◆ Task description ◆
Transcribe each record below character for character.

[Stored data entries]

************

Relaxed structures: CrFeSeTe

Films of CrFeSeTe with (11-20) faces were cut to different thicknesses. Each has the bulk's composition, and bare surfaces. The in-plane lattice was held at the bulk's, and all atoms relaxed.

The (11-20) surface of CrFeSeTe (P3m1), 3.9 Å film, spin-polarized, relaxed in PBEsol (GPAW):
8
Lattice="5.3004 0 0 0 6.6725 0 0 0 14.926" pbc="T T F"
Te 1.397 1.668 6.038
Se 3.905 5.004 6.309
Fe 2.7 0 7.463
Cr 5.25 0 7.463
Fe 2.7 3.336 7.463
Cr 5.25 3.336 7.463
Se 3.905 1.668 8.617
Te 1.397 5.004 8.888

The (11-20) surface of CrFeSeTe (P3m1), 5.8 Å film, spin-polarized, relaxed in PBEsol (GPAW):
12
Lattice="5.3004 0 0 0 6.6725 0 0 0 16.852" pbc="T T F"
Te 1.553 1.679 5.9
Se 4.189 4.808 6.092
Fe 2.852 3.296 7.274
Cr 0.216 3.307 7.354
Fe 1.613 1.377 8.426
Se 4.195 1.558 8.426
Te 1.546 5.337 8.426
Cr 4.181 5.582 8.426
Cr 0.216 3.307 9.498
Fe 2.852 3.296 9.578
Se 4.189 4.808 10.76
Te 1.553 1.679 10.952

The (11-20) surface of CrFeSeTe (P3m1), 7.7 Å film, spin-polarized, relaxed in PBEsol (GPAW):
16
Lattice="5.3004 0 0 0 6.6725 0 0 0 18.778" pbc="T T F"
Te 1.168 1.324 5.948
Se 3.716 5.203 6.463
Cr 0.042 3.474 6.925
Fe 2.696 3.056 6.989
Fe 2.624 0.406 7.838
Cr 5.193 6.545 8.036
Se 4.185 2.124 8.529
Te 1.577 4.557 8.659
Te 1.577 1.221 10.118
Se 4.185 5.46 10.248
Cr 5.193 3.209 10.742
Fe 2.624 3.743 10.94
Fe 2.696 6.392 11.789
Cr 0.042 0.138 11.853
Se 3.716 1.867 12.315
Te 1.168 4.66 12.83
Relaxed structures: LuAuAl

One point defect at a time was put into LuAuAl: Lu vacancy; Al interstitial. The perfect cell has 27 atoms. Its lattice was held, and the atoms relaxed.

LuAuAl (P31m), relaxed in r2SCAN:
{"group": "P31m", "cell": {"a": 7.103, "c": 4.08}, "sites": [["Al", "3c", 0, 0.2422, 0.4998], ["Au", "1a", 0, 0, 0.9996], ["Au", "2b", "1/3", "2/3", 0.5001], ["Lu", "3c", 0, 0.5849, 0.0002]]}

A neutral Lu vacancy in LuAuAl (P31m), 27-atom cell, relaxed in r2SCAN:
26
Lattice="-7.1025 0 -4.0796 3.5513 6.151 -4.0796 3.5513 -6.151 -4.0796" pbc="T T T"
Al -0.857 -1.476 -10.184
Al 1.706 0.004 -10.184
Al -0.885 1.533 -10.212
Lu -2.106 -3.58 -8.154
Lu 1.466 -2.539 -8.186
Lu -2.974 -0.005 -8.173
Au -0.012 0.02 -8.167
Lu 4.154 0.034 -8.154
Lu 1.491 2.573 -8.173
Lu -2.083 3.608 -8.123
Au 0.016 -4.088 -6.16
Au 3.532 -2.058 -6.16
Au -3.579 -2.057 -6.095
Al -0.829 -1.501 -6.141
Al 1.714 -0.032 -6.141
Al -0.844 1.462 -6.116
Au -3.558 2.041 -6.104
Au 3.571 2.071 -6.095
Au 0.011 4.102 -6.104
Au 3.535 -6.123 -4.069
Au 0.048 -0.082 -4.081
Lu -2.913 -0.012 -4.077
Lu 1.467 2.516 -4.077
Al -0.825 -1.493 -2.034
Al 1.706 -0.032 -2.034
Al -0.873 1.512 -2.027

A neutral Lu vacancy in LuAuAl (P31m), 27-atom cell, relaxed in PBEsol:
26
Lattice="-7.0927 0 -4.0226 3.5463 6.1424 -4.0226 3.5463 -6.1424 -4.0226" pbc="T T T"
Al -0.898 1.555 -10.09
Al -0.861 -1.498 -10.045
Al 1.728 -0.003 -10.045
Lu 1.464 -2.536 -8.061
Lu -2.957 -0.001 -8.058
Au -0.009 0.016 -8.051
Lu 1.48 2.56 -8.058
Lu -2.098 -3.584 -8.039
Lu 4.153 0.025 -8.039
Lu -2.08 3.603 -8.025
Au 0.013 -4.083 -6.059
Au 3.529 -2.053 -6.059
Al 2.654 -4.598 -6.001
Au -3.568 -2.054 -6.02
Al -0.836 -1.52 -6.041
Al 1.734 -0.036 -6.041
Al -0.859 1.487 -6.031
Au -3.55 2.04 -6.022
Au 3.563 2.063 -6.02
Au 0.008 4.095 -6.022
Au 3.535 -6.123 -4.019
Au 0.029 -0.051 -4.021
Lu -2.914 -0.01 -4.02
Lu 1.466 2.519 -4.02
Al -0.832 -1.516 -2.018
Al 1.729 -0.037 -2.018

A neutral Al interstitial in LuAuAl (P31m), 27-atom cell, relaxed in r2SCAN:
28
Lattice="-7.1025 0 -4.0796 3.5513 6.151 -4.0796 3.5513 -6.151 -4.0796" pbc="T T T"
Al -0.721 -1.249 -10.398
Al 1.822 -0.151 -9.979
Al -1.042 1.503 -9.979
Lu -1.909 -3.307 -8.887
Lu 1.414 -2.587 -8.211
Lu -2.948 -0.069 -8.211
Au -3.351 -5.805 -8.11
Au -0.013 -0.023 -8.097
Lu 4.262 0.226 -8.097
Lu -1.935 3.804 -8.097
Lu 1.569 2.717 -7.756
Al -2.272 -3.935 -6.391
Au 3.487 -1.904 -6.39
Au -3.392 2.068 -6.39
Au 0.115 -3.997 -6.065
Au -3.519 -1.899 -6.065
Al -0.87 -1.508 -6.072
Al 1.717 0.051 -6.112
Al -0.814 1.513 -6.112
Au 3.625 2.192 -5.906
Au 0.086 4.235 -5.906
Au -0.001 -0.002 -4.056
Lu 1.468 2.543 -4.1
Lu 1.571 -2.496 -4.045
Lu -2.947 0.113 -4.045
Al 1.789 0.054 -2.079
Al -0.848 1.577 -2.079
Al -0.763 -1.322 -1.867

A neutral Al interstitial in LuAuAl (P31m), 27-atom cell, relaxed in PBEsol:
28
Lattice="-7.0927 0 -4.0226 3.5463 6.1424 -4.0226 3.5463 -6.1424 -4.0226" pbc="T T T"
Al -0.724 -1.255 -10.275
Al 1.843 -0.157 -9.811
Al -1.058 1.518 -9.811
Lu -1.902 -3.294 -8.774
Lu 1.393 -2.59 -8.102
Lu -2.939 -0.089 -8.102
Au -3.338 -5.781 -7.999
Au -0.018 -0.031 -7.985
Lu 4.272 0.241 -7.976
Lu -1.928 3.82 -7.976
Lu 1.567 2.714 -7.649
Al -2.286 -3.959 -6.313
Au 3.48 -1.902 -6.321
Au -3.387 2.062 -6.321
Au 0.106 -3.992 -5.974
Au -3.51 -1.904 -5.974
Al -0.875 -1.515 -5.987
Al 1.733 0.054 -6.033
Al -0.82 1.527 -6.033
Au 3.613 2.193 -5.811
Au 0.093 4.226 -5.811
Lu 1.57 -2.489 -3.989
Au -0.003 -0.005 -4
Lu -2.941 0.115 -3.989
Lu 1.457 2.524 -4.044
Al 1.804 0.059 -2.056
Al -0.851 1.592 -2.056
Al -0.767 -1.328 -1.824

************

◆ Reply ◆
Relaxed structures: CrFeSeTe

Films of CrFeSeTe with (11-20) faces were cut to different thicknesses. Each has the bulk's composition, and bare surfaces. The in-plane lattice was held at the bulk's, and all atoms relaxed.

The (11-20) surface of CrFeSeTe (P3m1), 3.9 Å film, spin-polarized, relaxed in PBEsol (GPAW):
8
Lattice="5.3004 0 0 0 6.6725 0 0 0 14.926" pbc="T T F"
Te 1.397 1.668 6.038
Se 3.905 5.004 6.309
Fe 2.7 0 7.463
Cr 5.25 0 7.463
Fe 2.7 3.336 7.463
Cr 5.25 3.336 7.463
Se 3.905 1.668 8.617
Te 1.397 5.004 8.888

The (11-20) surface of CrFeSeTe (P3m1), 5.8 Å film, spin-polarized, relaxed in PBEsol (GPAW):
12
Lattice="5.3004 0 0 0 6.6725 0 0 0 16.852" pbc="T T F"
Te 1.553 1.679 5.9
Se 4.189 4.808 6.092
Fe 2.852 3.296 7.274
Cr 0.216 3.307 7.354
Fe 1.613 1.377 8.426
Se 4.195 1.558 8.426
Te 1.546 5.337 8.426
Cr 4.181 5.582 8.426
Cr 0.216 3.307 9.498
Fe 2.852 3.296 9.578
Se 4.189 4.808 10.76
Te 1.553 1.679 10.952

The (11-20) surface of CrFeSeTe (P3m1), 7.7 Å film, spin-polarized, relaxed in PBEsol (GPAW):
16
Lattice="5.3004 0 0 0 6.6725 0 0 0 18.778" pbc="T T F"
Te 1.168 1.324 5.948
Se 3.716 5.203 6.463
Cr 0.042 3.474 6.925
Fe 2.696 3.056 6.989
Fe 2.624 0.406 7.838
Cr 5.193 6.545 8.036
Se 4.185 2.124 8.529
Te 1.577 4.557 8.659
Te 1.577 1.221 10.118
Se 4.185 5.46 10.248
Cr 5.193 3.209 10.742
Fe 2.624 3.743 10.94
Fe 2.696 6.392 11.789
Cr 0.042 0.138 11.853
Se 3.716 1.867 12.315
Te 1.168 4.66 12.83
Relaxed structures: LuAuAl

One point defect at a time was put into LuAuAl: Lu vacancy; Al interstitial. The perfect cell has 27 atoms. Its lattice was held, and the atoms relaxed.

LuAuAl (P31m), relaxed in r2SCAN:
{"group": "P31m", "cell": {"a": 7.103, "c": 4.08}, "sites": [["Al", "3c", 0, 0.2422, 0.4998], ["Au", "1a", 0, 0, 0.9996], ["Au", "2b", "1/3", "2/3", 0.5001], ["Lu", "3c", 0, 0.5849, 0.0002]]}

A neutral Lu vacancy in LuAuAl (P31m), 27-atom cell, relaxed in r2SCAN:
26
Lattice="-7.1025 0 -4.0796 3.5513 6.151 -4.0796 3.5513 -6.151 -4.0796" pbc="T T T"
Al -0.857 -1.476 -10.184
Al 1.706 0.004 -10.184
Al -0.885 1.533 -10.212
Lu -2.106 -3.58 -8.154
Lu 1.466 -2.539 -8.186
Lu -2.974 -0.005 -8.173
Au -0.012 0.02 -8.167
Lu 4.154 0.034 -8.154
Lu 1.491 2.573 -8.173
Lu -2.083 3.608 -8.123
Au 0.016 -4.088 -6.16
Au 3.532 -2.058 -6.16
Au -3.579 -2.057 -6.095
Al -0.829 -1.501 -6.141
Al 1.714 -0.032 -6.141
Al -0.844 1.462 -6.116
Au -3.558 2.041 -6.104
Au 3.571 2.071 -6.095
Au 0.011 4.102 -6.104
Au 3.535 -6.123 -4.069
Au 0.048 -0.082 -4.081
Lu -2.913 -0.012 -4.077
Lu 1.467 2.516 -4.077
Al -0.825 -1.493 -2.034
Al 1.706 -0.032 -2.034
Al -0.873 1.512 -2.027

A neutral Lu vacancy in LuAuAl (P31m), 27-atom cell, relaxed in PBEsol:
26
Lattice="-7.0927 0 -4.0226 3.5463 6.1424 -4.0226 3.5463 -6.1424 -4.0226" pbc="T T T"
Al -0.898 1.555 -10.09
Al -0.861 -1.498 -10.045
Al 1.728 -0.003 -10.045
Lu 1.464 -2.536 -8.061
Lu -2.957 -0.001 -8.058
Au -0.009 0.016 -8.051
Lu 1.48 2.56 -8.058
Lu -2.098 -3.584 -8.039
Lu 4.153 0.025 -8.039
Lu -2.08 3.603 -8.025
Au 0.013 -4.083 -6.059
Au 3.529 -2.053 -6.059
Al 2.654 -4.598 -6.001
Au -3.568 -2.054 -6.02
Al -0.836 -1.52 -6.041
Al 1.734 -0.036 -6.041
Al -0.859 1.487 -6.031
Au -3.55 2.04 -6.022
Au 3.563 2.063 -6.02
Au 0.008 4.095 -6.022
Au 3.535 -6.123 -4.019
Au 0.029 -0.051 -4.021
Lu -2.914 -0.01 -4.02
Lu 1.466 2.519 -4.02
Al -0.832 -1.516 -2.018
Al 1.729 -0.037 -2.018

A neutral Al interstitial in LuAuAl (P31m), 27-atom cell, relaxed in r2SCAN:
28
Lattice="-7.1025 0 -4.0796 3.5513 6.151 -4.0796 3.5513 -6.151 -4.0796" pbc="T T T"
Al -0.721 -1.249 -10.398
Al 1.822 -0.151 -9.979
Al -1.042 1.503 -9.979
Lu -1.909 -3.307 -8.887
Lu 1.414 -2.587 -8.211
Lu -2.948 -0.069 -8.211
Au -3.351 -5.805 -8.11
Au -0.013 -0.023 -8.097
Lu 4.262 0.226 -8.097
Lu -1.935 3.804 -8.097
Lu 1.569 2.717 -7.756
Al -2.272 -3.935 -6.391
Au 3.487 -1.904 -6.39
Au -3.392 2.068 -6.39
Au 0.115 -3.997 -6.065
Au -3.519 -1.899 -6.065
Al -0.87 -1.508 -6.072
Al 1.717 0.051 -6.112
Al -0.814 1.513 -6.112
Au 3.625 2.192 -5.906
Au 0.086 4.235 -5.906
Au -0.001 -0.002 -4.056
Lu 1.468 2.543 -4.1
Lu 1.571 -2.496 -4.045
Lu -2.947 0.113 -4.045
Al 1.789 0.054 -2.079
Al -0.848 1.577 -2.079
Al -0.763 -1.322 -1.867

A neutral Al interstitial in LuAuAl (P31m), 27-atom cell, relaxed in PBEsol:
28
Lattice="-7.0927 0 -4.0226 3.5463 6.1424 -4.0226 3.5463 -6.1424 -4.0226" pbc="T T T"
Al -0.724 -1.255 -10.275
Al 1.843 -0.157 -9.811
Al -1.058 1.518 -9.811
Lu -1.902 -3.294 -8.774
Lu 1.393 -2.59 -8.102
Lu -2.939 -0.089 -8.102
Au -3.338 -5.781 -7.999
Au -0.018 -0.031 -7.985
Lu 4.272 0.241 -7.976
Lu -1.928 3.82 -7.976
Lu 1.567 2.714 -7.649
Al -2.286 -3.959 -6.313
Au 3.48 -1.902 -6.321
Au -3.387 2.062 -6.321
Au 0.106 -3.992 -5.974
Au -3.51 -1.904 -5.974
Al -0.875 -1.515 -5.987
Al 1.733 0.054 -6.033
Al -0.82 1.527 -6.033
Au 3.613 2.193 -5.811
Au 0.093 4.226 -5.811
Lu 1.57 -2.489 -3.989
Au -0.003 -0.005 -4
Lu -2.941 0.115 -3.989
Lu 1.457 2.524 -4.044
Al 1.804 0.059 -2.056
Al -0.851 1.592 -2.056
Al -0.767 -1.328 -1.824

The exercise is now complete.